• [What you should do]
Use the description of the thermal plants example to answer these questions.
1. Which type of turbine does the default example simulate?
2. How many hours does the simulation run, and how long is each time step?
3. What two things does the table show, according to the "Scenario" part?

• [Text block]
# Example 07: Thermal Plants

## Description

This example demonstrates multiple thermal power plant configurations and their integrated operation within a Hercules framework. The example showcases various thermal components including open-cycle gas turbines (OCGTs) and steam turbines, and their state machine behaviors including startup sequences, power ramping, minimum stable load constraints, and shutdown sequences. The default example simulates an OCGT, but the user can simulate the steam turbine example by changing the input file used in `hercules_runscript.py` from `hercules_input_ocgt.yaml` to `hearcules_input_hcst.yaml`.

For details on thermal component parameters and configuration, see {doc}`../open_cycle_gas_turbine`, {doc}`../steam_turbine`, {doc}`../combined_cycle_plant`, and {doc}`../thermal_plant`. For details on the underlying state machine and ramp behavior, see {doc}`../thermal_component_base`.

## Scenario

The simulation runs for 6 hours with 1-minute time steps. A controller commands the turbine through several operating phases. The table below shows both **control commands** (setpoint changes) and **state transitions** (responses to commands based on constraints).

• [Material supplied]
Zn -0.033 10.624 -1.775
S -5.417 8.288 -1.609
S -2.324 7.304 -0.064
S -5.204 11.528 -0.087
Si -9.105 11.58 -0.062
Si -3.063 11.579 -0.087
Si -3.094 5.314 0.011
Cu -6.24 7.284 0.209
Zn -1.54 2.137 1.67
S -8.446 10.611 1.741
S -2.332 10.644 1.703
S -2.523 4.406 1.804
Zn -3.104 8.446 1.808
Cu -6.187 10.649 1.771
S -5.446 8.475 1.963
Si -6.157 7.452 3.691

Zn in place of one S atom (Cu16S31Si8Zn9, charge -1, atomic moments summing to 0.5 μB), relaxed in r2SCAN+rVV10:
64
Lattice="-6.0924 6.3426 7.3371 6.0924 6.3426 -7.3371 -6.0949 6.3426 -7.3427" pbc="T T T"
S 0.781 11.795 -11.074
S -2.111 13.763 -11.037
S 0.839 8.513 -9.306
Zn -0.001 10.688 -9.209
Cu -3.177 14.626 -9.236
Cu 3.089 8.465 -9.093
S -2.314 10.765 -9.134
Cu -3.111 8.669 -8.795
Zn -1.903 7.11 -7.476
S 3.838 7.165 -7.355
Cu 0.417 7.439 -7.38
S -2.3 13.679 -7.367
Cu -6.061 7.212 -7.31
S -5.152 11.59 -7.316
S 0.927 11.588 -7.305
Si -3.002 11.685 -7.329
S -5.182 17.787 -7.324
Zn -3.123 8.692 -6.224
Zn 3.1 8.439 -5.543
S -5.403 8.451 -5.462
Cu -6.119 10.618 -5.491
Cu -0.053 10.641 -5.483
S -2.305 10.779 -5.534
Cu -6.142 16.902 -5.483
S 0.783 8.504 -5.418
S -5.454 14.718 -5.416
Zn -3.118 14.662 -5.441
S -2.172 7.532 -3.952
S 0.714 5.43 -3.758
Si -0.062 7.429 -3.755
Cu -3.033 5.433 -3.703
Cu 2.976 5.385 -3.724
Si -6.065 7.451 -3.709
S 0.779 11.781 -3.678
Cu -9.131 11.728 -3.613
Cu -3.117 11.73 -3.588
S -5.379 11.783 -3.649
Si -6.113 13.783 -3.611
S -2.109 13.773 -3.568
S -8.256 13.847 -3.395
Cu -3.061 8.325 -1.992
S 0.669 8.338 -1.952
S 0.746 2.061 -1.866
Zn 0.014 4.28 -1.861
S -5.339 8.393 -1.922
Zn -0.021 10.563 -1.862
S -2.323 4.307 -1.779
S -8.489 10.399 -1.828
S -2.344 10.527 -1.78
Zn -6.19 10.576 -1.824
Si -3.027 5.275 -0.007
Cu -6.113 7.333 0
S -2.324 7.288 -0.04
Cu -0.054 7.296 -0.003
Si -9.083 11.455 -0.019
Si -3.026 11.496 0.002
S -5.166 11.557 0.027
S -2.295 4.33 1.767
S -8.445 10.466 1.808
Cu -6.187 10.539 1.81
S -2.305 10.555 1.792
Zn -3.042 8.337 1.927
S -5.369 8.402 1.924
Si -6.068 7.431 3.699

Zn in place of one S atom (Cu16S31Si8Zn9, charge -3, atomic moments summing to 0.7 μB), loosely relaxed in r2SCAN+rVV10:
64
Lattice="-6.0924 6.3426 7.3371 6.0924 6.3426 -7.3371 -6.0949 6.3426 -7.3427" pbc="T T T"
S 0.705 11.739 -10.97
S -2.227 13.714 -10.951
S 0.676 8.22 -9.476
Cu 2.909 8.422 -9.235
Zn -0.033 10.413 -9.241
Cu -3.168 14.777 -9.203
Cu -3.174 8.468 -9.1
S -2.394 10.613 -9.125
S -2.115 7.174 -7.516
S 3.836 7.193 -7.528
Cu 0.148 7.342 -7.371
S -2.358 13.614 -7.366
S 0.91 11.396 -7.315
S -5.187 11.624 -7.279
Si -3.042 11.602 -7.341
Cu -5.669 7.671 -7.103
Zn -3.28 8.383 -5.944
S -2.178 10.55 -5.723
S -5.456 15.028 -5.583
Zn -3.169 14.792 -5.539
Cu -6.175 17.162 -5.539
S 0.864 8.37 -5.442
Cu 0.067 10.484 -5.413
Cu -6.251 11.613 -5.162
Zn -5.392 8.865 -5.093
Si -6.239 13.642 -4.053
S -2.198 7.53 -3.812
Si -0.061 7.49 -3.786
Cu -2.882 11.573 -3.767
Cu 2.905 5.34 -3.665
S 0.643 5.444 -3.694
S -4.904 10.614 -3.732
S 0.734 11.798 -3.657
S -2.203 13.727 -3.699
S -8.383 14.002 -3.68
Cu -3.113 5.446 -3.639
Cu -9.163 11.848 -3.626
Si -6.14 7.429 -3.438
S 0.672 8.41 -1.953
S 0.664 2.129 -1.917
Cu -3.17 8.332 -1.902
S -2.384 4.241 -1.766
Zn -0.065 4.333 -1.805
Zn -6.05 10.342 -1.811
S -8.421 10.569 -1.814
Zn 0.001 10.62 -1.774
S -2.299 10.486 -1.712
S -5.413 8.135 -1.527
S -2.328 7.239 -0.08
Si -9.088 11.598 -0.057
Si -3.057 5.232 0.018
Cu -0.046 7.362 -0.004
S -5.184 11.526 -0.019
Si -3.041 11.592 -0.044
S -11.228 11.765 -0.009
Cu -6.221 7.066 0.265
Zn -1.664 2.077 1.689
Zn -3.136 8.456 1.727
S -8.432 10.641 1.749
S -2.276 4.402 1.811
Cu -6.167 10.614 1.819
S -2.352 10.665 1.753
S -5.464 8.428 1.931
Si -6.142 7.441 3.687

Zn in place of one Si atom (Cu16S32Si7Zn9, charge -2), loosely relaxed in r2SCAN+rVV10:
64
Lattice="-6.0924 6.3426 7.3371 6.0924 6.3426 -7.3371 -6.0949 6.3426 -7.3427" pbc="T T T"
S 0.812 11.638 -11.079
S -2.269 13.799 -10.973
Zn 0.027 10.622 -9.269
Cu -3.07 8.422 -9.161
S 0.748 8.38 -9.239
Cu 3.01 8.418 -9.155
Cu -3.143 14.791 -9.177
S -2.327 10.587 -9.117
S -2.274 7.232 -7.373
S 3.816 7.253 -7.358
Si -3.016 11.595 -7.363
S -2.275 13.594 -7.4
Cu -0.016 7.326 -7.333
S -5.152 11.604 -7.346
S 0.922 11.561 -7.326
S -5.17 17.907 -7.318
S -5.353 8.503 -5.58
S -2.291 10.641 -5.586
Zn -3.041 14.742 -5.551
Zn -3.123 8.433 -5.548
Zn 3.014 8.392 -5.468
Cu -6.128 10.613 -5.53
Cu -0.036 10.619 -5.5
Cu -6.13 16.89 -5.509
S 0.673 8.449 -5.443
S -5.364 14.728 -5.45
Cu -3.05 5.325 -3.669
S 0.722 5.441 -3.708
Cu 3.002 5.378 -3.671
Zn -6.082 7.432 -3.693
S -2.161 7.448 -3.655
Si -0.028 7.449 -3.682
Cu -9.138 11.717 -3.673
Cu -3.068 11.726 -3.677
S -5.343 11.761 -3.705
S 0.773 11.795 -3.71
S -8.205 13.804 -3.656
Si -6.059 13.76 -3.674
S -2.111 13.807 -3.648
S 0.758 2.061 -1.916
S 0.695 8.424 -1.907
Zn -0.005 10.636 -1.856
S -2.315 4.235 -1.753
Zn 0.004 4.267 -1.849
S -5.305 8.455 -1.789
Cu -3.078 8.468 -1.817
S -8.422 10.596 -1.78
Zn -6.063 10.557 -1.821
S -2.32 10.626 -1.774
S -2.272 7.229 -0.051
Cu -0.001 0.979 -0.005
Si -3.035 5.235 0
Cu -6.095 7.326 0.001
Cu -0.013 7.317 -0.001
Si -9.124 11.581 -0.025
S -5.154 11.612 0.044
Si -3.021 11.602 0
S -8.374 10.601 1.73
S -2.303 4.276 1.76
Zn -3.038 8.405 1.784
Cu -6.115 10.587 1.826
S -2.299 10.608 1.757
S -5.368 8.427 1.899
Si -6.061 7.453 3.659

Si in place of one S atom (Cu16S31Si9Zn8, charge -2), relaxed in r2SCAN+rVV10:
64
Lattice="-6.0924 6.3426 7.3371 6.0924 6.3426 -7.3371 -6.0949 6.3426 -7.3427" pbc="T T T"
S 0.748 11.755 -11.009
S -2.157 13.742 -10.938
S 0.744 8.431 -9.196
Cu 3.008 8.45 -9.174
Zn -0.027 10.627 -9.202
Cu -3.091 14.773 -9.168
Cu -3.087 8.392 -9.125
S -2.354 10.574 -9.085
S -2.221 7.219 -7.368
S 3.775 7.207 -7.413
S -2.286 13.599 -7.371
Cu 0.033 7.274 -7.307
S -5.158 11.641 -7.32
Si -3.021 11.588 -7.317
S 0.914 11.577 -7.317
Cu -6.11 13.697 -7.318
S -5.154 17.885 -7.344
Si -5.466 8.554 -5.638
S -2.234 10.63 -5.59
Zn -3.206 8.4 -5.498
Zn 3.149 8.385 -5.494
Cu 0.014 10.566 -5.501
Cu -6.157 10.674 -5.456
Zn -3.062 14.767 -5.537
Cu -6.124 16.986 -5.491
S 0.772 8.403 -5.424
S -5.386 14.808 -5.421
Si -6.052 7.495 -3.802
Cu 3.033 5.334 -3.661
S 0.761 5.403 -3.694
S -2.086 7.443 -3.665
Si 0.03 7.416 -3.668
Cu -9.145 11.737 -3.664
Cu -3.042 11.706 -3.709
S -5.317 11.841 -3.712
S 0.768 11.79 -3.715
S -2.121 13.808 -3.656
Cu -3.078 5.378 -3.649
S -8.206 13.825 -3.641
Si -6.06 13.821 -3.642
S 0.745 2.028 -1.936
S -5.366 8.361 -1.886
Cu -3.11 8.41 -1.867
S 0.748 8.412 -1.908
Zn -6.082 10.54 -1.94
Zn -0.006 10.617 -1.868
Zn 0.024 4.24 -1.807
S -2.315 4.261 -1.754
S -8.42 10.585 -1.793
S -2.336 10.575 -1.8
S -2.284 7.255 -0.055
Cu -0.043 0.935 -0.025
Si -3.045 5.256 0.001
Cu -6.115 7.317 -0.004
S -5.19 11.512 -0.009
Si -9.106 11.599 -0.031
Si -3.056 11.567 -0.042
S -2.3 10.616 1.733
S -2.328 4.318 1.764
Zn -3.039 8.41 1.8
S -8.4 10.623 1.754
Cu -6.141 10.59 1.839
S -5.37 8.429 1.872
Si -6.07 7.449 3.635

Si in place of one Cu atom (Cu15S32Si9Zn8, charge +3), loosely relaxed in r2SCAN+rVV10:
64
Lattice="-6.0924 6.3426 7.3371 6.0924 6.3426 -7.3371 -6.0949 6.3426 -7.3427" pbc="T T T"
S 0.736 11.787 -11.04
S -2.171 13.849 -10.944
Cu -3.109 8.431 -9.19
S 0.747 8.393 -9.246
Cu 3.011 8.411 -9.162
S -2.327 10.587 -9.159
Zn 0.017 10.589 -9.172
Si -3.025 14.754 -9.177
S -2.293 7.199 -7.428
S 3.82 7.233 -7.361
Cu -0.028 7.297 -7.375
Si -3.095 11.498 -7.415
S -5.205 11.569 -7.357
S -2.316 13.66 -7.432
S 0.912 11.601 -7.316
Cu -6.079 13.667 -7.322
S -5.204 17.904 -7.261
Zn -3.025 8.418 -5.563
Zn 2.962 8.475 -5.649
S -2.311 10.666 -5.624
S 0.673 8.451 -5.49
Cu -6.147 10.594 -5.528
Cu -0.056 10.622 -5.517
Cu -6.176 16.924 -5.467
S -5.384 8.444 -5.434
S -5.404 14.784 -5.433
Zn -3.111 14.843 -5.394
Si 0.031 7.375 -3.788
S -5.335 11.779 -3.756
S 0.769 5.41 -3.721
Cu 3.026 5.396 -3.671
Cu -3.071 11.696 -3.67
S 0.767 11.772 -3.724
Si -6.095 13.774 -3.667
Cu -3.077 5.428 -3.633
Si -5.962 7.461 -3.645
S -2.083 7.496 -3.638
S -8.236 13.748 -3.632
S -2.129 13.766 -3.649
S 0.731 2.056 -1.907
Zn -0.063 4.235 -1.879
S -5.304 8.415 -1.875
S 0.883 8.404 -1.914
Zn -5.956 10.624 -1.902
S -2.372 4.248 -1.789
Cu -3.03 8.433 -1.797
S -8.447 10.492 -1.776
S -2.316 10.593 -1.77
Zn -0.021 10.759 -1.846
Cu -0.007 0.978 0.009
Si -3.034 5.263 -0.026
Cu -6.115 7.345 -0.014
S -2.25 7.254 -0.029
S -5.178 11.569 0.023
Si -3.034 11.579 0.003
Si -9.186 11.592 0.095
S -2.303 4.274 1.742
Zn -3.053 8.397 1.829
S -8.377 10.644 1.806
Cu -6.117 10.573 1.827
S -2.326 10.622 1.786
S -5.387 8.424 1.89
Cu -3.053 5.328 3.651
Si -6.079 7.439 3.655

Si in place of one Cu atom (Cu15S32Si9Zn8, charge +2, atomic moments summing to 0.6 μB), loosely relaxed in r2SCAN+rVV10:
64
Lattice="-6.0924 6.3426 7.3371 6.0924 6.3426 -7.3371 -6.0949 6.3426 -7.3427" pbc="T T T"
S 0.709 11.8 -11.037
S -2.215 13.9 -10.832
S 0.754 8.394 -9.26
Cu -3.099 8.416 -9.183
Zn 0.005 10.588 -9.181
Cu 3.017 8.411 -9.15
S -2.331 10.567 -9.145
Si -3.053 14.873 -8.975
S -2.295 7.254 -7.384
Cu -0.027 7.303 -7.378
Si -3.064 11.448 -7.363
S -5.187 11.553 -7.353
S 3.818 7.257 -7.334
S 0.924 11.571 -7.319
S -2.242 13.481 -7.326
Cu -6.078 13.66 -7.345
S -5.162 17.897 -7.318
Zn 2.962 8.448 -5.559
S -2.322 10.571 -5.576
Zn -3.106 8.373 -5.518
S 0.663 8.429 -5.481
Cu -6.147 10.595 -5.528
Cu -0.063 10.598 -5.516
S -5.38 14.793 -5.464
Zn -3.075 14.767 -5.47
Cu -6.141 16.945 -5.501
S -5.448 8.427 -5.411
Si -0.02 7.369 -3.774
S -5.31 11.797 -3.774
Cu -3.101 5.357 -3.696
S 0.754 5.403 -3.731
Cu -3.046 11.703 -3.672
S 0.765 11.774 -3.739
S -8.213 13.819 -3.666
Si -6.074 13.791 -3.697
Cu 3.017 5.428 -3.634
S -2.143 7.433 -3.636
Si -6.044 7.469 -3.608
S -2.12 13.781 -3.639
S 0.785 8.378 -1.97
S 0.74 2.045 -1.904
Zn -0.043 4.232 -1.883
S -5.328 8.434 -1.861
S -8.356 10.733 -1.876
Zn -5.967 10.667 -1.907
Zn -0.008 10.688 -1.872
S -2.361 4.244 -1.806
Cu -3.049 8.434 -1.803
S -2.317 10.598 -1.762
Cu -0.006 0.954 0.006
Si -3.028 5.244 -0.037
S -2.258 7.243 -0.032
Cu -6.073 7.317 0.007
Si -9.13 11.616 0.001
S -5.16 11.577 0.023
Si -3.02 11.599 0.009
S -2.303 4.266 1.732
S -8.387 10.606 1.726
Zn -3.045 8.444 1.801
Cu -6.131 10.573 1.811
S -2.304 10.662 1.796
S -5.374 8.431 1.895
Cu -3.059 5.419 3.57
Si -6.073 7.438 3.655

...

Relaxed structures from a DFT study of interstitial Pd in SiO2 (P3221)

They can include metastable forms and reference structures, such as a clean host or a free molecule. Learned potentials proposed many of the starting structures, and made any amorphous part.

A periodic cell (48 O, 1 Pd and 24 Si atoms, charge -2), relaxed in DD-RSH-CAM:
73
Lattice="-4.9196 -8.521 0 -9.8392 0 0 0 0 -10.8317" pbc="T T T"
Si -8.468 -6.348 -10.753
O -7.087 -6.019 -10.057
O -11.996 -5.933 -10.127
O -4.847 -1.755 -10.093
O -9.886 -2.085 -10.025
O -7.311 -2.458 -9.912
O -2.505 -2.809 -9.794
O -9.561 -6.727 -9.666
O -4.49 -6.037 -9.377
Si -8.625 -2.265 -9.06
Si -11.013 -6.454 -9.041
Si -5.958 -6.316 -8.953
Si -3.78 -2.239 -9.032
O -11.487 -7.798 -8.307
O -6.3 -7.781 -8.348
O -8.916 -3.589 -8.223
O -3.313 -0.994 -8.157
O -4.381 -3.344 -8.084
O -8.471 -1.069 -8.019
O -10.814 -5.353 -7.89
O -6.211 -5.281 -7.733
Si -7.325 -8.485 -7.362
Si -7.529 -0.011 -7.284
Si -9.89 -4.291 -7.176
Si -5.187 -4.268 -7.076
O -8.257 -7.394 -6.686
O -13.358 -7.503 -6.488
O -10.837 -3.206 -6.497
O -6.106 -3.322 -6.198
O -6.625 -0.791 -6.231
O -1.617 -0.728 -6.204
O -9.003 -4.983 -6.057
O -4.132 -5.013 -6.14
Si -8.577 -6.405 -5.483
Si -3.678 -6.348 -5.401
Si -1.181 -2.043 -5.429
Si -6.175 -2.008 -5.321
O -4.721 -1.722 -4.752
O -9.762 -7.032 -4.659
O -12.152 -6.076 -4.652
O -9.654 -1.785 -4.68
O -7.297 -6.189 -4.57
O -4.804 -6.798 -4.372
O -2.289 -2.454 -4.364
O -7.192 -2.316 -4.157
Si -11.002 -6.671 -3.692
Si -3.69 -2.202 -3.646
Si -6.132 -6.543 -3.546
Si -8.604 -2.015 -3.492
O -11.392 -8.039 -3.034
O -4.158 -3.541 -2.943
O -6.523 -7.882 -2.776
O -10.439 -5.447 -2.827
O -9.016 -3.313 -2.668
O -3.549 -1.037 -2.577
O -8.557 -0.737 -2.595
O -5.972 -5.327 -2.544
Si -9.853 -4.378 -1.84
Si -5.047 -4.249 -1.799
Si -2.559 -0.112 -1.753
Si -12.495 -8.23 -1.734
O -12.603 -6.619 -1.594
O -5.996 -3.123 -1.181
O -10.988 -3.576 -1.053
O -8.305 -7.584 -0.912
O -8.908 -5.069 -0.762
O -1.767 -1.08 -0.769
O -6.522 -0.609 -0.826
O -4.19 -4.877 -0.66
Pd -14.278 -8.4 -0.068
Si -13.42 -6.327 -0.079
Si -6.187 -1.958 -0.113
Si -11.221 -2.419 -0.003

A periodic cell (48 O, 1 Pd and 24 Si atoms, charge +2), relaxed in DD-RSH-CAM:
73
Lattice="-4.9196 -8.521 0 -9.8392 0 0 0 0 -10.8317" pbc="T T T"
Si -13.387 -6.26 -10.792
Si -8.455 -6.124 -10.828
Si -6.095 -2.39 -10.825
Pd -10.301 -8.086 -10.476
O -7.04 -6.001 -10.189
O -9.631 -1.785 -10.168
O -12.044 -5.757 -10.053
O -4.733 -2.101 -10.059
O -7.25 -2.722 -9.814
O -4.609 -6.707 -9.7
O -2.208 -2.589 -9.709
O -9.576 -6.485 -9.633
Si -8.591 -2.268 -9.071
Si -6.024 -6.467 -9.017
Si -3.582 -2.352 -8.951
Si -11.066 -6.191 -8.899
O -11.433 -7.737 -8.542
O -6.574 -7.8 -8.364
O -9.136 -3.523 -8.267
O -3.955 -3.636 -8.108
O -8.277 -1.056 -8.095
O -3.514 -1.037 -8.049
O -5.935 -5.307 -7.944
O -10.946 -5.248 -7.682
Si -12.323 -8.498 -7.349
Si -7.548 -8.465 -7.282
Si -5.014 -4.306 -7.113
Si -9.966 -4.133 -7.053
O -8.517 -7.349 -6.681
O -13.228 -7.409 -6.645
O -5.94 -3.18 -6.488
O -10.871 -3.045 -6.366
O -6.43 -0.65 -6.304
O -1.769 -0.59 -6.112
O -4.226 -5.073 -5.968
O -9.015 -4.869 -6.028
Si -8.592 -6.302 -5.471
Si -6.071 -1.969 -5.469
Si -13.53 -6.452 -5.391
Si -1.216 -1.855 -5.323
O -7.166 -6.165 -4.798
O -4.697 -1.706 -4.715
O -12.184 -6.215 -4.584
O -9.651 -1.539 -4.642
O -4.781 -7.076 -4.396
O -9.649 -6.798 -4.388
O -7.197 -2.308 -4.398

• [Expected answer]
1. An open-cycle gas turbine (OCGT).
2. It runs for 6 hours, with 1-minute time steps.
3. Control commands (setpoint changes) and state transitions (responses to commands based on constraints).